Ranking and Dividends
 
The Series B-4 Certificate of Designation provides that, subject to the rights of holders of the Class B Common Stock to receive a special dividend pursuant to the Issuer’s certificate of incorporation, or the rights of any class of the Senior Preferred (as defined below) or the B-4 Parity Stock (as defined below) approved by the Required Holders and the Required Series B-4 Holders, all shares of the Issuer’s capital stock will be junior in rank to the B-4 Preferred Shares with respect to the preferences as to dividends, distributions and payment upon the liquidation of the Issuer, certain mergers involving the Issuer, the sale of substantially all of the Issuer’s assets, certain changes in control of the Issuer or redemption.
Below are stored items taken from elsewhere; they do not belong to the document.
Values estimated by a neural network for known or invented materials (not simulated directly)

Formula, Space group, Theory, E_coh with spin-orbit coupling [eV/atom]
tetragonal ScHfBi, "I4/mmm, tetragonal", ML-r²SCAN, 4.41
monoclinic K2GaHgSe3, "P2_1/m, monoclinic", ML-r2SCAN+rVV10, 2.83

Estimates, from a fitted model

# ML-estimated room-temperature resistivity [μΩ cm]; ML-estimated volume per atom [Å³]; ML-estimated bulk modulus [GPa]; ML-estimated formation enthalpy [eV/atom]; ML-estimated thermal conductivity [W/(cm K)]
Rh₂RbSe₂ | 180 22.3 43.4 -0.61 0.048
Sn₆HoNb₆ (space group P6/mmm) | 117 21.0 123 -0.37 0.059
Lu₅Si₂S₂ | 91 21.1 94 -1.4 0.070
In2P | 45.2 24.3 50 -0.19 0.16
Mn₂CSe | 253 13.53 81 -0.30 0.077
Bi₈O₃ | 113 25.1 57 -0.45 0.048
AlNi₂ | 24.1 11.57 172 -0.49 0.36
Ir2Ga6.8In1.2Se | 200 18.87 91 -0.40 0.039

B$_2$GaIn$_3$Mg$_2$O$_{11}$ in P321 (temp. 300 K) was studied in ML-r2SCAN meta-GGA, where its isotope-pure lattice thermal conductivity (LTC) equals 7 W/mK.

Neural-network predictions for real and hypothetical materials.

ML-r2SCAN with HSE06 band edges run on orthorhombic yttrium niobate (YNbO₄) (Cmcm, orthorhombic), Nb_Y (remark: further charges may be stable) finished: (0/1−) thermodynamic transition level above the valence band edge = 4.78 eV
ML-HSE run on orthorhombic Bi₂CuKS₄ (Cmc2₁, orthorhombic), Zn_S (remark: further charges may be stable) finished: (0/1−) thermodynamic transition level above the valence band edge = 1.26 eV
ML-HSE run on tetragonal Al₂P₄SnZn (I4̄2m, tetragonal), Zn_Al (remark: further charges may be stable) finished: (0/1−) thermodynamic transition level above the valence band edge = 0.07 eV
ML-HSE run on monoclinic Ba₂F₇In (P2₁/c, monoclinic), V_Ba (remark: further charges may be stable) finished: (0/1−) thermodynamic transition level above the valence band edge = 1.45 eV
Estimates, from a fitted model

# ML-estimated Debye temperature [K]
FeGaHf (space group P6<sub>3</sub>/mmc) | 344
Er<sub>2</sub>Ge<sub>3</sub>Ir | 277
C<sub>3</sub>LaRe | 363
Bi<sub>1.9</sub>K<sub>0.1</sub>Te<sub>3</sub> | 159
Ir<sub>0.9</sub>Sb<sub>0.168</sub>As<sub>0.672</sub>Se | 328
Cl<sub>3</sub>FeH<sub>4</sub>N | 286
FGa8Gd2 | 290
CdCuS<sub>2</sub> (space group P-3m1) | 240
GeKS4Tm | 230
NNaOZr | 550
CoEuSi<sub>3</sub> | 392
Cu0.03Ta0.9Nb0.1S2 | 252
TiF2Ru | 343
Sr<sub>2</sub>CuTe<sub>0.87</sub>W<sub>0.13</sub>O<sub>6</sub> | 393
Bi<sub>4</sub>Cu<sub>3</sub>EuO<sub>8</sub>Se<sub>2</sub> | 231
SrRbAsSe3 | 167
Nb<sub>8.28</sub>Ni<sub>4.72</sub> | 371
CaPdSi3 | 383
DyOs<sub>4</sub>Sb<sub>12</sub> | 264
BaCdSn | 197
Cd<sub>0.01</sub>Hg<sub>0.99</sub>I<sub>2</sub> | 91.6
CaSi<sub>0.9</sub>Cu<sub>0.1</sub>As | 340
B<sub>2</sub>CaGe<sub>2</sub>O<sub>8</sub> | 563
CCo<sub>6</sub>V<sub>6</sub> | 467
Ge<sub>3</sub>Mo<sub>4</sub>Re | 397
KNi<sub>2</sub>O<sub>2</sub> | 321
BPd<sub>7</sub> | 272
TaCo3B2 | 587
Cu<sub>2.97</sub>Ag<sub>0.03</sub>SbSe<sub>4</sub> | 237
Ba<sub>2</sub>Cu<sub>3</sub>H<sub>14</sub>Mg<sub>2</sub> | 385
Ge<sub>2</sub>HfNbTi<sub>3</sub> | 356
GaLuSi | 323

Estimates, from a fitted model

# ML-estimated volume modulus [GPa]; ML-estimated average atomic volume [Å^3]; ML-estimated thermal conductivity κ [W/(m K)]; ML-estimated Debye temperature [K]; ML-estimated elastic modulus [GPa]
ClC5IO5 | 10.7, 16.64, 2.32, 195, 14.8
Ba2SiTe4 | 23.8, 36.8, 0.69, 143, 29.4
Sc4SbO2 | 116, 16.21, 3.83, 393, 150
Sc₂Si₀.₉₃₅O₄.₄₀₈F₁.₂H₀.₈ | 120, 11.22, 4.19, 585, 159
Pt0.7Co0.3 | 248, 13.97, 50, 292, 238
Na₂Cd₂CoAs₃ | 43.9, 21.8, 1.34, 211, 53
Ba₂Y(NiO₂)₄ | 124, 12.71, 3.11, 396, 155
Ta₂Bi₄S₁₁ | 35.8, 23.2, 1.07, 196, 51
Zn₃Al₁.₉₇Cr₀.₀₃Si₆O₁₈ | 151, 12.43, 5.7, 628, 161
Al0.9Cu0.1 | 85, 16.18, 88, 462, 114
Y₂Pt₂O₇ | 216, 11.89, 6.7, 446, 237
LiSe₃ | 21.1, 22.9, 1.33, 198, 31.3
TmBr₃ (thulium(III) bromide) | 17.3, 33.7, 1.31, 139, 23.1
TbF₂Br | 51, 17.96, 2.01, 240, 63
AuI₃ (gold triiodide) (P2₁2₁2₁) | 11.7, 37.6, 0.67, 103, 16.9
Ge2TeS | 38.7, 24.0, 1.02, 201, 39.2
Pt₂B₃ | 267, 10.11, 31.2, 347, 222
NbAl2 | 141, 16.07, 25.7, 526, 231
Au₀.₂₄Pd₀.₇₆Te₂ (P-3m1) | 62, 24.6, 14.2, 200, 70
CsNO₉S₃Zn₂ | 29.6, 15.81, 1.19, 276, 40.7
Tb₃B₇P | 162, 11.82, 20.6, 629, 319
Eu3S4O14 | 48.1, 13.56, 3.84, 328, 67
MnGe₉O₂₀ | 103, 12.00, 9.7, 488, 134
K15Sc4 (I-43d) | 5.5, 60.3, 20.5, 115, 4.75
Ca₀.₉₆Al₀.₀₄O | 115, 13.72, 13.5, 646, 187
Sr1.01Fe0.01Si0.0588Sn1.01Ge0.9212O5 | 111, 13.45, 2.44, 409, 124
Na₂Ga₃Ag₆B₇O₁₉ | 94, 11.78, 1.59, 356, 82
CsC₀.₉Ge₀.₁SN | 13.1, 26.5, 0.92, 135, 13.1
In₂Te₂.₈₂Se₀.₁₈ | 25.0, 35.1, 0.78, 157, 31.2
Ba₂.₄Ca₀.₆MoNbO₈.₅ | 81, 14.75, 1.20, 363, 122
Tl₆CoTe₂ | 33.0, 28.2, 2.44, 114, 37.3
AlF2 | 33.3, 13.49, 4.70, 365, 52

Without the prior written consent of the Required Holders and the Required Series B-4 Holders, the Series B-4 Certificate of Designation prohibits the Issuer from authorizing or issuing any shares of capital stock that rank (i) senior to the B-4 Preferred Shares in respect of the preferences as to dividends, distributions or payments upon a liquidation event, deemed liquidation event or redemption (collectively, the “Senior Preferred”) or (ii) pari passu to the B-4 Preferred Shares in respect of the preferences as to dividends, distributions or payments upon a liquidation event, deemed liquidation event or redemption (collectively, the “B-4 Parity Stock”).  The B-4 Preferred Shares are pari passu to the shares of Series B Preferred Stock in respect of preferences as to dividends, distributions and payments upon liquidation, deemed liquidation and redemption, and accordingly, the shares of Series B Preferred Stock are B-4 Parity Stock.
 
The Series B-4 Certificate of Designation also provides that each holder of the B-4 Preferred Shares will be entitled to receive preferential dividends out of funds legally available therefor in an amount per share equal to (i) 5.65% of the Series B-4 Original Price per annum, (ii) 10.65% of the Series B-4 Original Price per annum immediately upon the occurrence of a Noncompliance Event (as defined in the Series B-4 Certificate of Designation and described below) or (iii) 15.65% of the Series B-4 Original Price per annum if a Noncompliance Event remains uncured for a period of 180 days following a demand that the B-4 Preferred Shares be redeemed, in each case, compounded quarterly. Dividends on each B-4 Preferred Share are cumulative and accrue whether or not declared, and will be payable in cash, quarterly in arrears when, as and if declared by the Board.
 
Subject to the right of the holders of the Class B Common Stock to receive a special dividend and to the rights of any Senior Preferred or B-4 Parity Stock, no dividend (other than dividends payable in shares of voting common stock) may be paid on any capital stock of the Issuer during any fiscal year unless and until all accrued dividends on the B-4 Preferred Shares have been paid in full, except that, commencing with the fiscal quarter ending September 30, 2014, the Series B-4 Certificate of Designation permits the Board to authorize quarterly dividends on the Issuer’s voting common stock of up to $375,000 in aggregate; provided that certain conditions are satisfied, including, with respect to any such dividend payable after March 31, 2015, that the Issuer has had earnings before income taxes, interest, depreciation and amortization (EBITDA) of greater than $12 million in the aggregate over the four most recently completed fiscal calendar quarters. Without the prior written consent of the Required Series B-4 Holders, neither the Issuer nor any of its subsidiaries will be permitted to, (i) declare or pay any dividends on or make any other distribution in respect of any interest in it, (ii) make any capital contribution to or purchase, redeem, acquire or retire any securities in any entity, or (iii) cause or permit any reduction or retirement of the capital stock, partnership interests, membership interests of the Issuer and its subsidiaries, as applicable, subject to certain exceptions.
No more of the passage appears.